After his impressive turn in producing Lorreta Lynn's Van Lear Rose, people have been waiting for Jack White to work his production magic on another Nashville legend. Since that record, White has assembled an amazing creative hub in Nashville with Third Man Records.  It is a label, record store, recording studio, photography studio, and film studio.  He can imagine, create, produce, and manufacture all under one roof.  With Third Man's help, White is back behind the boards to bring us The Party Ain't Over by Wanda Jackson.

Jackson has often been called the Queen of Rockabilly since her career started at the same time as Elvis and was often seen as a female foil to the King.  There is quite a bit of rockabilly sounds on this new album with Shakin All Over, Rip It Up, and Nervous Breakdown leading the way.

However, White should be lauded for not limiting this project to rockabilly.  For a generation of young folk who see White as a sage or a pied piper, they will not be let down by his consistent and uncompromising artistry.  White knows that Wanda Jackson was more than a rockabilly girl - she was an incredible southern stylist.

For those that forget, rockabilly was just another name for hillbilly music, a name that labels described mainly white music of that era that was not pop and made almost exclusively made by southern musicians.  In understanding this history, one understands that Wanda Jackson was of an era that saw hillbilly ultimately become country music.  There were male artists that made this transition like Conway Twitty, but Jackson was the most famous among the women.

Even in her 70s, Jackson's essence as a performer and vocalist remains strong here.  She has a flirty innocence that harkens to her golden era and brings a lost sense of fun and playfulness to today's music that is oftentimes overrun with dour and grim seriousness.

The island vibe or Rum And Coca-Cola is campy fun while Teach Me Tonight shows how innocent even the loss of innocence seemed back then.  Juxtaposing those songs with Amy Winehouse's You Know I'm No Good brings a unique connection to two female performers from very different eras.

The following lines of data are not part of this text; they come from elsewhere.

{"compound": "BH2N(C(CH3)(NCH3))(CH3)(ads) on Ni(111)", "method": "rev-vdW-DF2", "shortest bond from adsorbate B to surface Ni [Å]": 2.02, "shortest bond from adsorbate H to surface Ni [Å]": 1.67, "shortest bond from adsorbate N to surface Ni [Å]": 1.96, "B-H bond length within the adsorbate [Å]": 1.30, "B-N bond length within the adsorbate [Å]": 1.51, "longest N-C bond length within the adsorbate [Å]": 1.48}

Calculated properties

## Sc2ZrTi3Mn2P4 [#8]
r²SCAN results
remark: doubtful
mean distance from Zr to its 5 nearest neighbours: 2.652 Å
mean distance from Mn to its 5 nearest neighbours: 2.600 Å

## KLaZr2O6 [#12]
r²SCAN results
mean distance from Zr to its 5 nearest neighbours: 2.057 Å

## ZrTi3Ta4Ge4 [#38]
r²SCAN results
mean distance from Zr to its 5 nearest neighbours: 2.735 Å

## KLaHfZrO6 [#8]
r²SCAN results
mean distance from Zr to its 5 nearest neighbours: 2.056 Å
mean distance from Hf to its 5 nearest neighbours: 2.031 Å

## ZrTiV4N2 [#74]
r²SCAN results
mean distance from Zr to its 5 nearest neighbours: 2.215 Å

## ZrTiTa2Ge2 [#63]
r²SCAN results
mean distance from Zr to its 5 nearest neighbours: 2.764 Å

DFT results

Formula; Space group; Theory; Shear modulus [GPa]; Young's modulus [GPa]; Poisson ratio; Density [g/cm³]; Hydrostatic bulk modulus [GPa]; Universal anisotropy index
La6Ru2RhPt; R3; r²SCAN; 16.4; 44.4; 0.36; 7.51; 51.4; 0.18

In2BiP [P-4m2]
functional: r2SCAN
density: 6.162 g/cm³
mean distance to the nearest neighbour: 2.686 Å
mean distance from P to its 4 nearest neighbours: 2.628 Å
mean distance from Bi to its 4 nearest neighbours: 2.860 Å

SrRu2O6 [P-31m], -0.8% equibiaxial strain in (10-10)
functional: PBEsol
energy relative to the unstrained cell: 0.641 meV/atom
mean in-plane stress, positive in tension: -0.949 GPa

HgInNO [Pmc2_1]
functional: MACE-MPA-0 (machine-learned potential)
bulk modulus: 83 GPa

Al3Tl2P3S3 [Pm]
functional: HSE06
remark: without LO-TO splitting
highest zone-center phonon: 511 cm⁻¹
Task: estimate the r2SCAN on r2SCAN+rVV10 geometries result for the reaction Si-H + H2S → Si-SH + H2 of one molecule with one Si-H bond in Si$_{36}$N$_{22}$C$_{28}$H$_{54}$ model of a-SiCN:H at 39 at% H (for one reaction site picked to give a low-energy transition state, where H bonded to 1 Si is displaced from Si bonded to 1 H, 2 N and 1 C, breaking a 1.49 Å bond) (remark: not checked against measurements; the glass is a bond-switching model).
Answer: encounter complex energy relative to the infinitely separated molecule and glass -0.21 eV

Calculated properties

Be₅Sc (space group P6/mmm); LDA+SOC; mean density of states in a window of roughly ±0.2 eV centred on EF 0.288 states/eV per atom
TiTaCd2 (space group P4/mmm); SCAN+rVV10; mean density of states in a window of roughly ±0.2 eV centred on EF 0.639 states/eV per atom; average vF 4.772 10⁵ m/s; spin polarization around the Fermi energy -0.45 %; largest on-site spin moment 0.964 Bohr magnetons
Ti₃RhCo₂ (space group P4/mmm); MVS; mean density of states in a window of roughly ±0.2 eV centred on EF 0.899 states/eV per atom; spin polarization around the Fermi energy 35.10 %; largest on-site spin moment 1.358 Bohr magnetons
TaMoS₃Te (space group P3m1), -1% biaxial strain in the (0001) plane; r2SCAN+D3(BJ) (remark: doubtful: two programs disagree under rVV10); mean density of states in a window of roughly ±0.2 eV centred on EF 0.303 states/eV per atom
AlLaPt (space group P4/nmm); HSE06; mean density of states in a window of roughly ±0.2 eV centred on EF 0.515 states/eV per atom
Sr2Y (space group I4/mmm); LDA (remark: doubtful: the average over energy may be far from the value at the Fermi level itself, and can even change the other way); mean density of states in a window of roughly ±0.2 eV centred on EF 1.917 states/eV per atom
L21 MnCo₂Sn, -1.5% biaxial strain in the (001) plane; LDA; mean density of states in a window of roughly ±0.2 eV centred on EF 0.398 states/eV per atom; average vF 4.497 10⁵ m/s; spin polarization around the Fermi energy 43.73 %; largest on-site spin moment 2.980 Bohr magnetons; energy relative to the unstrained structure 4.140 meV atom⁻¹; average in-plane stress (σxx + σyy)/2 (tensile > 0) -3.546 GPa [measured: unstrained MnCo2Sn (L2_1, Fm-3m): ordered moment = 4 μB (for Mn)]
Pt₂Cu₅Ni (space group I4/mmm), +2% biaxial strain in the (100) plane; HSE06 (remark: doubtful: the average over energy may be far from the value at the Fermi level itself, and can even change the other way); mean density of states in a window of roughly ±0.2 eV centred on EF 0.364 states/eV per atom
tetragonal SrCuO₂, +3.6% uniaxial strain along [110]; PBEsol; mean density of states in a window of roughly ±0.2 eV centred on EF 0.186 states/eV per atom; average vF 6.543 10⁵ m/s; isotropically averaged Drude plasma energy 4.055 eV; directionally averaged resistivity–mean free path product 20.26 10⁻¹⁶ Ω m²; energy relative to the unstrained structure 12.90 meV atom⁻¹; uniaxial tensile stress (negative in compression) 8.845 GPa
Au₂ZnGe (space group Fm3̄m); rSCAN; mean density of states in a window of roughly ±0.2 eV centred on EF 0.428 states/eV per atom; average vF 9.431 10⁵ m/s
MgY₃O (space group Pm3̄m); r²SCAN; mean density of states in a window of roughly ±0.2 eV centred on EF 0.478 states/eV per atom
Ti₂Rh₄SiGe (space group Cmmm), -0.75% biaxial strain in the (001) plane; HSE06; mean density of states in a window of roughly ±0.2 eV centred on EF 0.119 states/eV per atom; energy relative to the unstrained structure 2.626 meV atom⁻¹; average in-plane stress (σxx + σyy)/2 (tensile > 0) -4.118 GPa
Pd₅Ge (space group C2/m); HSE06; mean density of states in a window of roughly ±0.2 eV centred on EF 0.369 states/eV per atom
ordered Hf₀.₇₅Zr₀.₂₅ (space group Pmm2), on the lattice of Sc3Zr; HISS+SOC; mean density of states in a window of roughly ±0.2 eV centred on EF 0.476 states/eV per atom; average vF 5.695 10⁵ m/s
Fe2AlSi (space group P4/mmm); MS-B86bl; mean density of states in a window of roughly ±0.2 eV centred on EF 0.821 states/eV per atom; average vF 2.786 10⁵ m/s
C15 TaCr₂, -1% uniaxial strain along [111]; PBEsol; mean density of states in a window of roughly ±0.2 eV centred on EF 1.006 states/eV per atom; energy relative to the unstrained structure 0.998 meV atom⁻¹; uniaxial tensile stress (negative in compression) -2.429 GPa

According to B2GP-PLYP-D3(BJ)//ωB97X-D3(BJ), the SiH + OH dissociation channel of the isolated SiH(OH) molecule (remark: not checked against measurements) has a bond dissociation energy at 0 K of 5.07 eV.
According to r2SCAN+rVV10, the reaction O-[C3H9Si]* + AlMe2(OiPr) → O-AlMe(OiPr)* + [C3H9Si]Me (AlMe2(OiPr) = isopropoxodimethylaluminium) at a full inhibitor layer of (dimethylamino)trimethylsilane (bound by SiMe3(NMe2) + H* → SiC3H9* + C2H7N; 2.7 per nm²), less one molecule per cell, on amorphous Al₂O₃ film surface with an areal OH density of 7.2/nm² (1.11 nm² cell) (remark: one patch of a glass that a learned potential made; the slab has a lower form) has a Bader charge of the reacting O atom at the transition state of -1.72 e, a Bader charge of the reacting Si atom at the transition state of 2.94 e, a Bader charge of the reacting Al atom at the transition state of 2.50 e and a Bader charge of the reacting C atom at the transition state of -0.79 e.
At the B3LYP-D4/C-PCM level, the intermediate in the aqueous oxidation of the Ge-Ge bond of GeH(SiH3)2-GeH3 (a cluster model of SiGe) by HO2⁻ (3 further explicit waters, etchant at 1 mol/L, multistep oxidation; at this point: with the bond broken and nothing in its place) shows a r(Ge–Ge_leaving) of 4.333 angstrom.
According to r2SCAN with semicore states, a Zn atom (bonded to 4 O at 1.92 to 2.09 Å) in amorphous In-Zn oxide (In:Zn = 1:2) (defect-free, quenched sample 2) (remark: such values missed their lab check; a learned potential made the glass) has a ⁶⁷Zn quadrupole coupling C_Q (eQV_zz/h) of 21.8 MHz.
At the LAK on r2SCAN geometries level, an O atom (bonded to 1 In, 1 Ga and 1 Zn; 3.66 Å from the defect) at an O vacancy holding two H (charge +2; as one H on metal and a hydroxyl; the missing O was bonded to 2 Ga and 1 Zn; nearest metals Ga at 1.8 Å, Zn at 1.9 Å, Ga at 2.0 Å, Ga at 3.2 Å and Ga at 3.4 Å) in amorphous In-Ga-Zn oxide (In:Ga:Zn = 1:1:4) (remark: such values missed their lab check; a learned potential made the glass) shows a C_Q(¹⁷O) of -4.16 MHz.
According to r2SCAN + spin-orbit coupling + Boltzmann transport with a constant mean free path, ScPdSn in P-62c (r2SCAN structure) (remark: the same calculation in r2SCAN missed its lab check; so anisotropic that a polycrystal's value can lie far from the mean) has a Hall carrier concentration nH at 295 K (from the magnitude of the mean RH) of 2.72 ×10²² cm⁻³ and a Hall mobility per nm of mean free path at 295 K of 0.541 cm2/V·s.
At the r2SCAN on r2SCAN+rVV10 geometries level, a surface O atom (bonded to H and Si; 3.3 Å below the surface's top heavy atom; one of 4 alike) of trimethylsilylated α-cristobalite SiO₂(101) (2.4 OSiMe3/nm², 2.4 OH/nm²) (remark: one of several forms of this termination) shows a Bader charge on O in the ground state of -1.46 e, a final-state Bader charge of O, including the core-hole charge of -0.98 e and a max–min spread in initial-state O 1s chemical shifts among like atoms of 0.09 eV.
According to TASK on r2SCAN geometries, Si (Fd-3m) with Ga on 0.463% of the Si sites (2.3×10²⁰ cm⁻³) (periodic array of neutral dopants, at the undoped r2SCAN lattice, no spin-orbit coupling) (remark: the same calculation in HSE06 missed its lab check) has a calculated change in Eg on adding as many holes to the undoped host in jellium of 0.005 eV, an optical mass m_opt with the acceptors replaced by host atoms and jellium at the same hole count of 0.305 m₀ and an unscreened Drude plasma frequency of the pure host with equivalent jellium-compensated hole doping of 1.02 eV.
According to r2SCAN+rVV10, the previously adsorbate-free (10-10) face of AlN loaded with 3.2 HCl per square nanometer (0.93 nm² cell) (remark: from a provisional projection) has an avg. ICOHP (Al–N back bonds, intact), before modification, surface Al binding 1 added Cl of -6.41 eV and an ICOHP_avg,after of retained Al–N back bonds for surface Al coordinated by 1 added Cl of -5.37 eV.
At the PBE0-D3(BJ)//ωB97X-D3(BJ) level, the gas-phase dissociative ionization e⁻ + GaMe2F → GaMeF + CH3⁺ + 2 e⁻ (remark: not checked against measurements) shows a thermochemical threshold Eth(0 K) of 13.10 eV.
At the r²SCAN level, amorphous gallium zinc oxide (Ga:Zn = 2:1 in atomic ratio) with interstitial hydrogen (charge -1, with H bonded to Ga at 1.56 Å, Ga at 2.04 Å, and 2.35 Å from the nearest O) (remark: a learned potential made the glass; this method's wavenumbers just missed their lab check) shows a highest-frequency H vibrational mode (harmonic) of 1955 cm-1 and a Bader charge on H of -0.44 e.
According to rev-vdW-DF2, CC(O)O* → CO₂* + C* on Ir(211) has a carbon–carbon distance in the transition structure (bond being broken) of 2.14 angstrom, a magnitude of the TS imaginary frequency with the slab atoms held fixed of 440 cm-1, a net Bader charge of the adsorbate at the transition state of -0.73 e and a zero-point energy correction to the forward activation energy of -0.08 eV.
Calculated properties

Calculations on NaAgF2 (space group P3m1) with vdW-DF2 yield a calculated smallest direct gap of 1.093 eV. With PET-OMat-S (machine-learned potential), we obtain for tetragonal Pb$_{2}$GaSbO$_{6}$ (space group P4/mmm) (remark: without LO-TO splitting) a highest phonon wavenumber at q = 0 (without LO–TO splitting) of 680 cm⁻¹.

First-principles data

We ran HSE06 on C on N's site next to a vacancy of N in Si2N2O [Cmc21] (charge -1, spin 1/2, about C1 symmetry, nucleus: N with 3 Si at 1.70 to 1.77 Å, 4.47 Å from the atom with the most spin) and found that its ¹⁴N isotropic hyperfine coupling constant is 17.7 MHz, its ¹⁴N dipolar HFCC A_dip (A∥ = A_iso + 2A_dip) is 2.80 MHz, its ¹⁴N quadrupole coupling constant e²qQ/h is -2.12 MHz, its asymmetry parameter η is 0.11, its spin-up minus spin-down electron count in the atom's Voronoi cell is 0.056 electrons and its atomic s spin population ρ_s (PAW sphere) is 0.006 electrons.
When the carbon–phosphorus complex (C_N–P_Si) in beta-silicon nitride [P63/m, no. 176] (charge -1, spin 1/2, on the N site with 3 Si at a mean 1.74 Å, about Cs symmetry, nucleus: N with 2 Si at 1.68 to 1.71 Å and 1 P at 1.82 Å, 1.82 Å from the atom with the most spin, mean of 2 alike) is calculated with PBEsol on HSE06 geometries (remark: this charge is never the stable one), the ¹⁴N isotropic hyperfine coupling constant is 87.0 MHz, the ¹⁴N dipolar HFCC A_dip (A∥ = A_iso + 2A_dip) is 5.27 MHz, the ¹⁴N quadrupole coupling constant e²qQ/h is -2.38 MHz and the spin-up minus spin-down electron count in the atom's Voronoi cell is 0.145 electrons.
We ran HSE06 on phosphorus incorporated on the nitrogen sublattice in w-aluminum nitride (charge +1, spin 1/2, about C3v symmetry, nucleus: N with 4 Al at 1.88 to 1.91 Å, 3.15 Å from the atom with the most spin, mean of 3 alike) and found that its ¹⁴N isotropic hyperfine coupling constant is 4.21 MHz, its ¹⁴N dipolar HFCC A_dip (A∥ = A_iso + 2A_dip) is 2.40 MHz, its ¹⁴N quadrupole coupling constant e²qQ/h is 0.21 MHz, its asymmetry parameter η is 0.75, its spin-up minus spin-down electron count in the atom's Voronoi cell is 0.044 electrons and its atomic s spin population ρ_s (PAW sphere) is 0.002 electrons.
We ran PBEsol on HSE06 geometries on interstitial F next to interstitial F in wurtzite GaN [P63mc] (charge -1, spin 1/2, about Cs symmetry, nucleus: N with 4 Ga at 1.92 to 1.97 Å, 2.69 Å from the atom with the most spin, mean of 2 alike) and found that its ¹⁴N isotropic hyperfine coupling constant is 8.68 MHz, its ¹⁴N dipolar HFCC A_dip (A∥ = A_iso + 2A_dip) is 3.22 MHz, its ¹⁴N quadrupole coupling constant e²qQ/h is -0.46 MHz and its spin-up minus spin-down electron count in the atom's Voronoi cell is 0.059 electrons.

compound  symmetry  case  theory  remark  result
Zr₄CoGa intermetallic  P4/mcc, tetragonal  -  PET-OMat-S (machine-learned potential)  -  elastic stiffness coefficient c11 153.7 GPa; elastic stiffness coefficient c12 87.30 GPa; elastic stiffness coefficient c13 64.62 GPa; elastic stiffness coefficient c33 142.4 GPa; elastic stiffness coefficient c44 41.25 GPa
Ti₃MoIr₄ intermetallic  R3̄m, rhombohedral  -  MACE-MPA-0 (machine-learned potential)  -  elastic stiffness coefficient c11 334.0 GPa; elastic stiffness coefficient c12 232.3 GPa; elastic stiffness coefficient c13 173.8 GPa; elastic stiffness coefficient c33 336.6 GPa; elastic stiffness coefficient c44 -1.53 GPa
ScTa₂Sn₄ intermetallic  I4/mmm, tetragonal  -  PET-MAD-S 1.6 (machine-learned potential)  -  elastic stiffness coefficient c11 118.7 GPa; elastic stiffness coefficient c12 129.7 GPa; elastic stiffness coefficient c13 57.03 GPa; elastic stiffness coefficient c33 207.6 GPa; elastic stiffness coefficient c44 -12.82 GPa
SrNiCl6  R-3  -  DFT (PBEsol)  -  elastic stiffness coefficient c11 42.08 GPa; elastic stiffness coefficient c12 23.54 GPa; elastic stiffness coefficient c13 22.94 GPa; elastic stiffness coefficient c33 49.68 GPa; elastic stiffness coefficient c44 10.86 GPa
RuPt₂AgAu₄ intermetallic  R3̄m, rhombohedral  -  MACE-MPA-0 (machine-learned potential)  -  elastic stiffness coefficient c11 240.0 GPa; elastic stiffness coefficient c12 142.8 GPa; elastic stiffness coefficient c13 102.7 GPa; elastic stiffness coefficient c33 262.7 GPa; elastic stiffness coefficient c44 18.19 GPa
LiIrF₆ (lithium iridium fluoride)  R3̄m, rhombohedral  -  SevenNet-0 (machine-learned potential)  -  elastic stiffness coefficient c11 -153.7 GPa; elastic stiffness coefficient c12 223.3 GPa; elastic stiffness coefficient c13 27.59 GPa; elastic stiffness coefficient c33 47.18 GPa; elastic stiffness coefficient c44 -38.29 GPa
SnZnSSe  R3m  -  DFT (PBEsol)  doubtful: the cell is unstable against strain in DFT  elastic stiffness coefficient c11 54.50 GPa; elastic stiffness coefficient c12 35.00 GPa; elastic stiffness coefficient c13 22.24 GPa; elastic stiffness coefficient c33 48.66 GPa; elastic stiffness coefficient c44 -25.28 GPa
Ti₅N₄ (titanium nitride)  R3̄m, rhombohedral  -  PET-MAD-S 1.6 (machine-learned potential)  -  elastic stiffness coefficient c11 383.4 GPa; elastic stiffness coefficient c12 141.6 GPa; elastic stiffness coefficient c13 129.5 GPa; elastic stiffness coefficient c33 394.6 GPa; elastic stiffness coefficient c44 4.46 GPa
Pb₃Hg₂Se₅ (lead mercury selenide)  R3̄m, rhombohedral  -  MACE-MPA-0 (machine-learned potential)  -  elastic stiffness coefficient c11 56.50 GPa; elastic stiffness coefficient c12 49.53 GPa; elastic stiffness coefficient c13 37.88 GPa; elastic stiffness coefficient c33 70.11 GPa; elastic stiffness coefficient c44 -0.19 GPa
Ba₉Ge₄O  I4/m, tetragonal  -  SevenNet-0 (machine-learned potential)  -  elastic stiffness coefficient c11 30.63 GPa; elastic stiffness coefficient c12 16.38 GPa; elastic stiffness coefficient c13 18.81 GPa; elastic stiffness coefficient c33 40.51 GPa; elastic stiffness coefficient c44 12.48 GPa
Pb3Nb2O8  R-3m  -  MACE-MPA-0 (machine-learned potential)  -  elastic stiffness coefficient c11 87.94 GPa; elastic stiffness coefficient c12 61.62 GPa; elastic stiffness coefficient c13 70.78 GPa; elastic stiffness coefficient c33 179.4 GPa; elastic stiffness coefficient c44 -3.20 GPa
LaPb  Pm-3m  -  WC  doubtful: the cell is unstable against strain in DFT  elastic stiffness coefficient c11 3.71 GPa; elastic stiffness coefficient c12 78.15 GPa; elastic stiffness coefficient c44 -5.23 GPa
CoCu2Ti4  R-3m  -  SevenNet-0 (machine-learned potential)  -  elastic stiffness coefficient c11 123.3 GPa; elastic stiffness coefficient c12 104.5 GPa; elastic stiffness coefficient c13 101.1 GPa; elastic stiffness coefficient c33 189.9 GPa; elastic stiffness coefficient c44 33.97 GPa
ScAlO₃ (scandium aluminate)  P6₃/mmc, hexagonal  -  DFT (PBEsol)  doubtful: the cell is unstable against strain in DFT  elastic stiffness coefficient c11 256.8 GPa; elastic stiffness coefficient c12 271.0 GPa; elastic stiffness coefficient c13 75.93 GPa; elastic stiffness coefficient c33 292.0 GPa; elastic stiffness coefficient c44 72.35 GPa
WRu  Pm-3m  -  PET-OMat-S (machine-learned potential)  doubtful: the cell is unstable against strain in DFT  elastic stiffness coefficient c11 22.19 GPa; elastic stiffness coefficient c12 401.9 GPa; elastic stiffness coefficient c44 65.20 GPa
CuGaOTe  P4/nmm  -  SevenNet-l3i5 (machine-learned potential)  -  elastic stiffness coefficient c11 94.35 GPa; elastic stiffness coefficient c12 71.91 GPa; elastic stiffness coefficient c13 30.72 GPa; elastic stiffness coefficient c33 139.5 GPa; elastic stiffness coefficient c44 -45.01 GPa
BiNbO₄ (bismuth niobate)  I4₁/a, tetragonal  -  CHGNet 0.3.0 (machine-learned potential)  doubtful: the cell is unstable against strain in DFT  elastic stiffness coefficient c11 171.2 GPa; elastic stiffness coefficient c12 102.3 GPa; elastic stiffness coefficient c13 80.74 GPa; elastic stiffness coefficient c33 154.8 GPa; elastic stiffness coefficient c44 30.76 GPa
BaZrO3  I4/mcm  -  DFT (r2SCAN)  -  elastic stiffness coefficient c11 275.5 GPa; elastic stiffness coefficient c12 93.88 GPa; elastic stiffness coefficient c13 93.65 GPa; elastic stiffness coefficient c33 318.1 GPa
LiScO₂ (lithium scandate)  R3̄m, rhombohedral  -  DFT (PBEsol)  doubtful: the cell is unstable against strain in DFT  elastic stiffness coefficient c11 226.4 GPa; elastic stiffness coefficient c12 63.29 GPa; elastic stiffness coefficient c13 48.18 GPa; elastic stiffness coefficient c33 295.0 GPa; elastic stiffness coefficient c44 -14.29 GPa
TaAuCu intermetallic  P4/nmm, tetragonal  -  PET-OMat-S (machine-learned potential)  -  elastic stiffness coefficient c11 232.3 GPa; elastic stiffness coefficient c12 133.1 GPa; elastic stiffness coefficient c13 125.8 GPa; elastic stiffness coefficient c33 187.2 GPa; elastic stiffness coefficient c44 38.89 GPa
PdAuP₂ (palladium gold phosphide)  P3̄m1, trigonal  at 2 GPa  SevenNet-l3i5 (machine-learned potential)  -  elastic stiffness coefficient c11 188.5 GPa; elastic stiffness coefficient c12 153.4 GPa; elastic stiffness coefficient c13 144.7 GPa; elastic stiffness coefficient c33 239.4 GPa; elastic stiffness coefficient c44 -36.53 GPa
PdSnF₆ (palladium tin fluoride)  R3̄m, rhombohedral  on the lattice of PdPbF6  PET-MAD-S 1.6 (machine-learned potential)  -  elastic stiffness coefficient c11 15.87 GPa; elastic stiffness coefficient c12 69.35 GPa; elastic stiffness coefficient c13 45.60 GPa; elastic stiffness coefficient c33 127.6 GPa; elastic stiffness coefficient c44 16.58 GPa
MnAl2Sn  P63/mmc  -  MACE-MPA-0 (machine-learned potential)  -  elastic stiffness coefficient c11 77.20 GPa; elastic stiffness coefficient c12 128.1 GPa; elastic stiffness coefficient c13 8.91 GPa; elastic stiffness coefficient c33 145.0 GPa; elastic stiffness coefficient c44 34.36 GPa
In₂Ge₂Te₇  Fd3̄m, cubic  -  SevenNet-0 (machine-learned potential)  -  elastic stiffness coefficient c11 38.55 GPa; elastic stiffness coefficient c12 37.35 GPa; elastic stiffness coefficient c44 -2.44 GPa
NbAu₆Zn intermetallic  P4/mmm, tetragonal  -  SevenNet-l3i5 (machine-learned potential)  -  elastic stiffness coefficient c11 116.3 GPa; elastic stiffness coefficient c12 128.1 GPa; elastic stiffness coefficient c13 122.4 GPa; elastic stiffness coefficient c33 206.5 GPa; elastic stiffness coefficient c44 22.86 GPa
Y₃Ni₃Cd₂N₂ (yttrium nickel cadmium nitride)  R3̄m, rhombohedral  -  DFT (PBEsol)  doubtful: the cell is unstable against strain in DFT  elastic stiffness coefficient c11 78.65 GPa; elastic stiffness coefficient c12 129.5 GPa; elastic stiffness coefficient c13 88.69 GPa; elastic stiffness coefficient c33 212.6 GPa; elastic stiffness coefficient c44 -35.85 GPa
Hg₂CaGe (mercury calcium germanide)  Fm3̄m, cubic  -  rev-vdW-DF2  doubtful: the cell is unstable against strain in DFT  elastic stiffness coefficient c11 46.55 GPa; elastic stiffness coefficient c12 52.14 GPa; elastic stiffness coefficient c44 17.53 GPa
NbCr₄Al₃ intermetallic  P4/mmm, tetragonal  -  DFT (PBEsol)  -  elastic stiffness coefficient c11 248.4 GPa; elastic stiffness coefficient c12 108.9 GPa; elastic stiffness coefficient c13 90.45 GPa; elastic stiffness coefficient c33 227.3 GPa; elastic stiffness coefficient c44 102.3 GPa; Hill-averaged Poisson ratio 0.241
Mg₂Ga₆N (magnesium gallium nitride)  Fm3̄m, cubic  -  PET-MAD-S 1.6 (machine-learned potential)  -  elastic stiffness coefficient c11 13.14 GPa; elastic stiffness coefficient c12 68.51 GPa; elastic stiffness coefficient c44 -5.29 GPa
MnAl₆Pb₂ intermetallic  P6̄2m, hexagonal  -  HISS  doubtful  elastic stiffness coefficient c11 47.09 GPa; elastic stiffness coefficient c12 71.60 GPa; elastic stiffness coefficient c13 18.85 GPa; elastic stiffness coefficient c33 98.10 GPa; elastic stiffness coefficient c44 19.41 GPa
VRe8  I4/mmm  -  DFT (r2SCAN)  doubtful: the cell is unstable against strain in DFT  elastic stiffness coefficient c11 360.9 GPa; elastic stiffness coefficient c12 419.0 GPa; elastic stiffness coefficient c13 310.7 GPa; elastic stiffness coefficient c33 474.9 GPa; elastic stiffness coefficient c44 183.3 GPa
CoAu₂AgIn₂ intermetallic  R3m, rhombohedral  -  PET-OMat-S (machine-learned potential)  -  elastic stiffness coefficient c11 71.11 GPa; elastic stiffness coefficient c12 74.94 GPa; elastic stiffness coefficient c13 72.43 GPa; elastic stiffness coefficient c33 80.09 GPa; elastic stiffness coefficient c44 -0.84 GPa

Jackson and White also have a ball covering Harlan Howard's classic song Busted, get bluesy on Like A Baby, go back to church on Dust On The Bible, and strip it all down bare for Blue Yodel #6.  They "bring it all back home" in a rockabilly sense by breathing new life in Bob Dylan's Thunder On The Mountain which had largely been forgotten amongst his vast catalog of songs.  Dylan himself was rumored to have suggested it. It stands at the backbone of this fine record.

White has done something important with this record.  Not only has he allowed an often forgotten artist another chance to shine, he has also shown the work ethic and versatility of southern musicians from Jackson's time.  They had to keep moving artistically to survive.  They didn't usually write songs, so they had to adopt styles of the times and do them all well.

White does a great service to Jackson and to his ever-increasing audience by creating The Party Ain't Over. The title sounds like a statement of purpose.  For Jackson, it is clear that she can still bring her party to the people.  For White, we can all only hope this means that his ambition will continue to push him to produce projects as fine as this.